Sharing the codebook across all tokens ensures stable and efficient training. The codebook space is sufficient to express diverse hand shapes and poses, transforming "reconstruction" into "selecting combinations from a finite discrete set." This naturally introduces strong priors that prevent deformed meshes.

2. Reconstruction as Classification: Replacing Coordinate Regression with Token Classification

Since the hand is represented by \(M\) codebook indices, Stage II predicts these instead of continuous coordinates. Given an image \(I\), the backbone extracts features \(X_b\), the token generator produces token features \(X_m\), and the classification head directly predicts the class of each token among the \(K\) codebook entries. The output logits \(\hat L \in \mathbb{R}^{M\times K}\) are passed to the frozen Stage I decoder to restore the mesh.

### Action item
According to the passage on hand mesh reconstruction, to which component are the output logits passed so that the mesh can be restored?

### Data listing
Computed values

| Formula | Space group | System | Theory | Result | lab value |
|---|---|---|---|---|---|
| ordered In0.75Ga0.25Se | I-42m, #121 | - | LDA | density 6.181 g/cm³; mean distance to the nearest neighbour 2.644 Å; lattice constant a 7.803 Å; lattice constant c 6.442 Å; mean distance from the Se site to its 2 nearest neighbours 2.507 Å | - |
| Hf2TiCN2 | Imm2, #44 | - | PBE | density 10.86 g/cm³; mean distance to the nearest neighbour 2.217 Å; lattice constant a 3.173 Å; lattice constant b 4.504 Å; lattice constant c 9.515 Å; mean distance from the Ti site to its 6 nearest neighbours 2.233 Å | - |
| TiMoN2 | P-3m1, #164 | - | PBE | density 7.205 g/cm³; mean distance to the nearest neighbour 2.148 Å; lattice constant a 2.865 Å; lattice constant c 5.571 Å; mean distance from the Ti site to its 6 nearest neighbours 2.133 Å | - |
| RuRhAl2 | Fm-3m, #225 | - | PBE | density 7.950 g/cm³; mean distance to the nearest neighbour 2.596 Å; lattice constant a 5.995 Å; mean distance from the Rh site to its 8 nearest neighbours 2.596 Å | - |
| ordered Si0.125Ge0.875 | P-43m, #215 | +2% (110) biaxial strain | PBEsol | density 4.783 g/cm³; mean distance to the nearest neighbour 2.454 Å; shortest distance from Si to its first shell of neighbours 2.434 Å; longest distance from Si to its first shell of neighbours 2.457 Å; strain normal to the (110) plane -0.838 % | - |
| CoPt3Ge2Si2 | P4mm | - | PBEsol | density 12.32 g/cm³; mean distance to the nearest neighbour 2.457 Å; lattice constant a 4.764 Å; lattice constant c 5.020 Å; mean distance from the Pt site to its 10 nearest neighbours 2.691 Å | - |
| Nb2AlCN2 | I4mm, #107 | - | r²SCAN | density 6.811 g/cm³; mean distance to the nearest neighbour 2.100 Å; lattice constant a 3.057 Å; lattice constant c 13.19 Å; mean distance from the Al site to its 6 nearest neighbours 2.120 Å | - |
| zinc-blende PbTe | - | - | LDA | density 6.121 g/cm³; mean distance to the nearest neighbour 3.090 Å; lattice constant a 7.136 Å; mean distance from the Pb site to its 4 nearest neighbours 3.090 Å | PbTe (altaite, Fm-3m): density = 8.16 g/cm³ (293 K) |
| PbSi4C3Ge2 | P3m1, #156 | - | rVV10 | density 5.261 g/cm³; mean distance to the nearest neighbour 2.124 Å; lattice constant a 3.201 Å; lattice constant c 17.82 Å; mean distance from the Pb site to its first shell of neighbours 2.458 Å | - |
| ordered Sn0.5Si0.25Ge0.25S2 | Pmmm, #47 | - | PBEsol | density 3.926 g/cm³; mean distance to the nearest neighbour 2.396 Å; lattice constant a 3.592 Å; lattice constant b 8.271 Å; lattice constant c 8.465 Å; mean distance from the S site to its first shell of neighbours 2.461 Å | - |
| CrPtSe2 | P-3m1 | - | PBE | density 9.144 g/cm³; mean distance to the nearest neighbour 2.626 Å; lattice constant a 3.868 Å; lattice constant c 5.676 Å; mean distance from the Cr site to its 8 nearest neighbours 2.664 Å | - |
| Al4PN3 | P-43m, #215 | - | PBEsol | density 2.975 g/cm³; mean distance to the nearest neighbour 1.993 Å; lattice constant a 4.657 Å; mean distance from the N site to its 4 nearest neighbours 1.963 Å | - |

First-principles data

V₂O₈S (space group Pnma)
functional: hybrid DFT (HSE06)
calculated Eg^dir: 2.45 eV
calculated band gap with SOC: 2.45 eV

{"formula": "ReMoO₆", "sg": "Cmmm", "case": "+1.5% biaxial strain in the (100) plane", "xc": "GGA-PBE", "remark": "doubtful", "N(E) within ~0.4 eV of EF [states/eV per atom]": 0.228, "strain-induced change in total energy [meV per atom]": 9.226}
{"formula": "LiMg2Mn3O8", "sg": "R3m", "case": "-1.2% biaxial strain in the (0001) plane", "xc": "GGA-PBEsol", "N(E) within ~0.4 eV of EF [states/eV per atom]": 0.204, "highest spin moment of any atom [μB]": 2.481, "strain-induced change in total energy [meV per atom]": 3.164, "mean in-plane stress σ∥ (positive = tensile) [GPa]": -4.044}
* * *
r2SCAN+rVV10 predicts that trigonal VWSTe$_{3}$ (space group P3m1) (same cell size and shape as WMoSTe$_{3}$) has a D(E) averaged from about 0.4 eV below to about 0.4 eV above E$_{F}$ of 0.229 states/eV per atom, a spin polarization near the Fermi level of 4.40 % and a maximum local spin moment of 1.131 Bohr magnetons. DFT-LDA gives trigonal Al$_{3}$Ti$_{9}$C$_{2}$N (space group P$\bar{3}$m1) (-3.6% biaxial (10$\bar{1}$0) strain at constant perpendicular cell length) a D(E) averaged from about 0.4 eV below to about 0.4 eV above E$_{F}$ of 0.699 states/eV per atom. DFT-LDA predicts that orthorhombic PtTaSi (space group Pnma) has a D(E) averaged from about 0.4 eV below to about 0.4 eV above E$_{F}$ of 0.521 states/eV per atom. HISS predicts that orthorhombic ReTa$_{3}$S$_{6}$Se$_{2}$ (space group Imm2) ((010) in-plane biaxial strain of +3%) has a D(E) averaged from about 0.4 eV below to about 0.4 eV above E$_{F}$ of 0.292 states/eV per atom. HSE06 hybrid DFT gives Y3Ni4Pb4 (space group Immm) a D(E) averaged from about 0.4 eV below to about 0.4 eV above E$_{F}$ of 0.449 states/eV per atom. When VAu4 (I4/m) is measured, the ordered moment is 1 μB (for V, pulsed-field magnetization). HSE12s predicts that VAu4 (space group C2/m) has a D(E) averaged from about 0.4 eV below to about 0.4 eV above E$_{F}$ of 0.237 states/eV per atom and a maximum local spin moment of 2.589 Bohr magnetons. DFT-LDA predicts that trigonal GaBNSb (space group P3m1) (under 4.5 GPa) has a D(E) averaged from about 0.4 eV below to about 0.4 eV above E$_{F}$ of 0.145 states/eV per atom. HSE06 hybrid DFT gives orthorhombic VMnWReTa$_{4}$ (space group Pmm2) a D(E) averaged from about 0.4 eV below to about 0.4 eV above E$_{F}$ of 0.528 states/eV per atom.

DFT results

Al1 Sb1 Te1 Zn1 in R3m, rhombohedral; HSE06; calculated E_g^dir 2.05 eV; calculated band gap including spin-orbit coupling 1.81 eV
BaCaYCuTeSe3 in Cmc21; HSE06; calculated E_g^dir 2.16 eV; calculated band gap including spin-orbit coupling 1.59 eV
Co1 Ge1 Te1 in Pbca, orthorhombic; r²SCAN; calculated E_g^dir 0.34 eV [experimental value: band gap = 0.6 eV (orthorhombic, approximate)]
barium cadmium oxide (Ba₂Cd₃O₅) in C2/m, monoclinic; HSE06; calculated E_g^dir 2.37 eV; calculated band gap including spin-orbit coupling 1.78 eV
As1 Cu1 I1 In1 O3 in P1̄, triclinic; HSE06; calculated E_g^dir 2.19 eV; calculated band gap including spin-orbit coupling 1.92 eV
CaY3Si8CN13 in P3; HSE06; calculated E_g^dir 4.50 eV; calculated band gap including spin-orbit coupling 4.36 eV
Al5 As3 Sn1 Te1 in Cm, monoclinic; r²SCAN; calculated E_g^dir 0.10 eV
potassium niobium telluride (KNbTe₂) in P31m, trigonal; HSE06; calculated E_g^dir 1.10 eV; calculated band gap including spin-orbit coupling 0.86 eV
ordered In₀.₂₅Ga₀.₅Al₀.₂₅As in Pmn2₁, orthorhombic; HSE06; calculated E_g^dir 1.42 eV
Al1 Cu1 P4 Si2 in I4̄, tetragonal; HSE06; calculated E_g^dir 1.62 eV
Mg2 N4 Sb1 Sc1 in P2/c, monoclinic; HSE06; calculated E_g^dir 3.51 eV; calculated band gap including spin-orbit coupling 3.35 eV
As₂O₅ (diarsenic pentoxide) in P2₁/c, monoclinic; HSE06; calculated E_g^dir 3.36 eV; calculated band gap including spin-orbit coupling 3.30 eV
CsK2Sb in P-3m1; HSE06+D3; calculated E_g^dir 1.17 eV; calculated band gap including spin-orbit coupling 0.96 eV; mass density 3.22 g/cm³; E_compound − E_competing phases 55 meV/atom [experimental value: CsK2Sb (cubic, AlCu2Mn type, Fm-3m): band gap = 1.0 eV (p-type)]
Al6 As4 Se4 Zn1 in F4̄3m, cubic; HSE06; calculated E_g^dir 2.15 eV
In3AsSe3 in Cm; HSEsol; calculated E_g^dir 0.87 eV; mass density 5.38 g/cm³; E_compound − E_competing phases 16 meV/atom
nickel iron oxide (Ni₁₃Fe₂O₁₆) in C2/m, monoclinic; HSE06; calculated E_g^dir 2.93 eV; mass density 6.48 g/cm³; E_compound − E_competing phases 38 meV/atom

### Answer
The frozen Stage I decoder.